>>132827770So you thought Kill Me Baby was just innocent, silly fun? Think again. It is, in fact, the deepest anime of the last 15 years, providing a daring and shocking insight in the human psyche.
Enter Sonya and Yasuna, their outward appearance being similar to ordinary japanese school girls, their characters and interactions however resembling the protagonists of plays and novels, by Camus, Beckett and Sarte, both trapped in existential loneliness, the abusive and destructive nature of their bond symbolizing the eternal conflict between the Freudian "Es" (the raw, primitive force of life, Yasuna) and the "Ich" (Sonya's defensive, realistic and rational nature).
Agira, as the archetypical "Ueber-Ich" controls their interaction from a distance, her ninja magic symbolizing society's moral fibre, which has a dampening, smoothening effect on the eternal conflict between the Es and the Ich.

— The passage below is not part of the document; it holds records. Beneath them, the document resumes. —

Simulation summary

cubic La₆Bi₂ON (space group Fm3̄m) by r2SCAN+rVV10 -> ε′(633 nm) -0.41, imaginary relative permittivity (2nk) at 633 nm 7.4
monoclinic TiTaO₄ (space group Pc) by r2SCAN+U -> shear modulus μ 80.9 GPa, Young modulus 215 GPa, lateral contraction ratio ν 0.33, crystallographic density Dx 7.18 g/cm³, bulk modulus B 205 GPa, elastic anisotropy (universal index) 0.44
rhombohedral ZnB₉N (space group R3̄m) by r2SCAN -> pressure derivative of the band gap 6.8 meV/GPa, calculated derivative of the band gap with respect to ln V -1.48 eV, calculated hydrostatic deformation potential of the lowest direct gap (dE/d ln V) -3.45 eV, bulk modulus B 217 GPa
monoclinic AgTe₄Se₇ (space group Cm) by r2SCAN+rVV10 -> nearest-neighbour bond length d(Ag–Se) 2.61 Å, nearest-neighbour bond length d(Te–Se) 2.72 Å
cubic V₃AuC (space group Pm3̄m) by r2SCAN -> ωp 1.61 eV, root-mean-square Fermi velocity 2.04 ×10⁵ m/s, interconnect figure of merit ρλ 41.6 ×10⁻¹⁶ Ω m²
monoclinic Co(H₂PO₄)₂·2H₂O (space group P2₁/c) by r2SCAN+U+rVV10 -> elastic tensor component C44 34.8 GPa, elastic tensor component C55 26.3 GPa, elastic tensor component C66 27.0 GPa, elastic tensor component C15 -12.7 GPa, elastic tensor component C25 -6.4 GPa, elastic tensor component C35 -19.5 GPa
tetragonal FeCoIr₂ (space group P4/mmm) by r2SCAN -> volume-specific absorption cross-section σ_abs/V of a small sphere in H₂O (400–700 nm) 8.0 μm²/μm³, volume-specific absorption cross-section σ_abs/V of a small sphere in H₂O (700–1350 nm) 2.4 μm²/μm³
tetragonal Zr₂AgGa₂ (space group P4/mbm) by r2SCAN -> zirconium 4d occupation number per atom 3.1, occupied Zr 4d band centre relative to EF -1.88 eV, silver 4d occupation number per atom 9.6, occupied Ag 4d band centre relative to EF -5.35 eV, gallium 4s occupation number per atom 1.1, occupied Ga 4s band centre relative to EF -6.98 eV
Ba6Bi2AsP (space group P21/c) by r2SCAN+rVV10 -> calculated direct gap Eg,dir with spin-orbit coupling included 0.86 eV
La2Ni2Ag (space group P4/mbm) by r2SCAN -> smallest nickel–nickel separation d_min 2.46 Å, nearest-neighbour bond length d(La–Ni) 2.90 Å, nearest-neighbour bond length d(Ni–Ag) 3.03 Å
monoclinic KLiGeCl₄ (space group P2₁/m) by HSE06 -> calculated band-gap energy 4.21 eV
hexagonal BaLaPt₈B₂ (space group P6/mmm) by r2SCAN -> product of resistivity and electron mean free path along the least favourable axis 43.4 ×10⁻¹⁶ Ω m²
triclinic C₂₁H₁₄IN (space group P1̄) by r2SCAN+rVV10 -> nearest-neighbour bond length d(C–H) 1.08 Å, nearest-neighbour bond length d(C–N) 1.16 Å, smallest carbon–carbon separation d_min 1.37 Å, nearest-neighbour bond length d(C–I) 2.09 Å
orthorhombic TlDy₂CuS₄ (space group Cmcm) by r2SCAN (remark: 4f levels left out) -> E_hull 0.0 meV per atom, crystallographic density Dx 6.54 g/cm³, formation energy with SOC -1.672 eV atom⁻¹
orthorhombic Y₃CmV₄O₁₆ (space group C222) by r2SCAN -> E_hull 2 meV per atom, cohesive energy 6.61 eV atom⁻¹, crystallographic density Dx 4.98 g/cm³, total magnetic moment 7 μB per formula unit, formation energy with SOC -3.258 eV atom⁻¹
orthorhombic Ba₂AgGa₃ (space group Fmmm) by r2SCAN -> ε″ (interband, 3 eV) 7.9, ε″ (interband, 5 eV) 5.7
Ba2WN3 (space group P-1) by r2SCAN -> bulk-to-shear modulus ratio 2.47, longitudinal speed of sound 4.15 km/s, speed of sound (transverse waves) 2.13 km/s, average sound velocity 2.38 km/s, ΘD 263 K, amorphous limit of the lattice thermal conductivity 0.64 W m⁻¹ K⁻¹
orthorhombic Zr₃IrC (space group Cmcm) by r2SCAN -> nearest-neighbour bond length d(Zr–C) 2.32 Å, nearest-neighbour bond length d(Zr–Ir) 2.74 Å
tetragonal Cu₂InAlS₄ (space group I4̄) by GW (G₀W₀@r2SCAN) -> renormalisation factor Z at the valence-band maximum 0.71, quasi-particle pole strength at the conduction band bottom 0.79
orthorhombic Cs₂MgSe₂ (space group Ibam) by r2SCAN+rVV10 -> formation enthalpy -1.50 eV atom⁻¹
Mg3PtIn (space group Pmmn) by r2SCAN -> unscreened free-carrier plasma energy ħω_p 6.39 eV, smallest principal value of unscreened ħω_p 6.01 eV, energy of the lowest-lying plasmon 11.69 eV, localised surface plasmon Q factor (−ε1/ε2) for 633 nm light 0.95, absorptance averaged over the solar spectrum in the opaque limit 26 %, light transmittance τv of a 10 nm layer 28 %
Ti₃ZnC₂ MAX phase by r2SCAN -> formation enthalpy -0.77 eV atom⁻¹
Ag2PdGeSe4 (space group I-4) by r2SCAN+rVV10 (remark: elastically unstable) -> elastic tensor component C11 51.6 GPa, elastic tensor component C12 77.9 GPa, elastic tensor component C13 54.6 GPa, elastic tensor component C33 72.2 GPa, elastic tensor component C44 6.8 GPa, elastic tensor component C66 8.7 GPa
tetragonal La₅Sc₄ (space group I4/mmm) by r2SCAN -> average Bader charge of La -0.02 e, average Bader charge of Sc 0.11 e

Thus, the three characters' interwoven personalities are metaphors for the mental processes which take place within the mind of a single individual. Yasuna illustrates this philosophical principle by splitting herself in three, in episode 4. The three "Yasunas" act like exaggerated segments of her own personality, and seen in this light, Sonya, Yasuna and Agira, as representatives of the Es, Ich and Ueber-Ich respectively, possess the same amount of comical exaggeration and simplification, added to the archetypes that define their split personalities.
The "unused character" symbolizes God. Modern man, having no use for a higher power, assumed divine power and became God himself, symbolized by Yasuna taking the Unused Character's place and usurping her characteristics.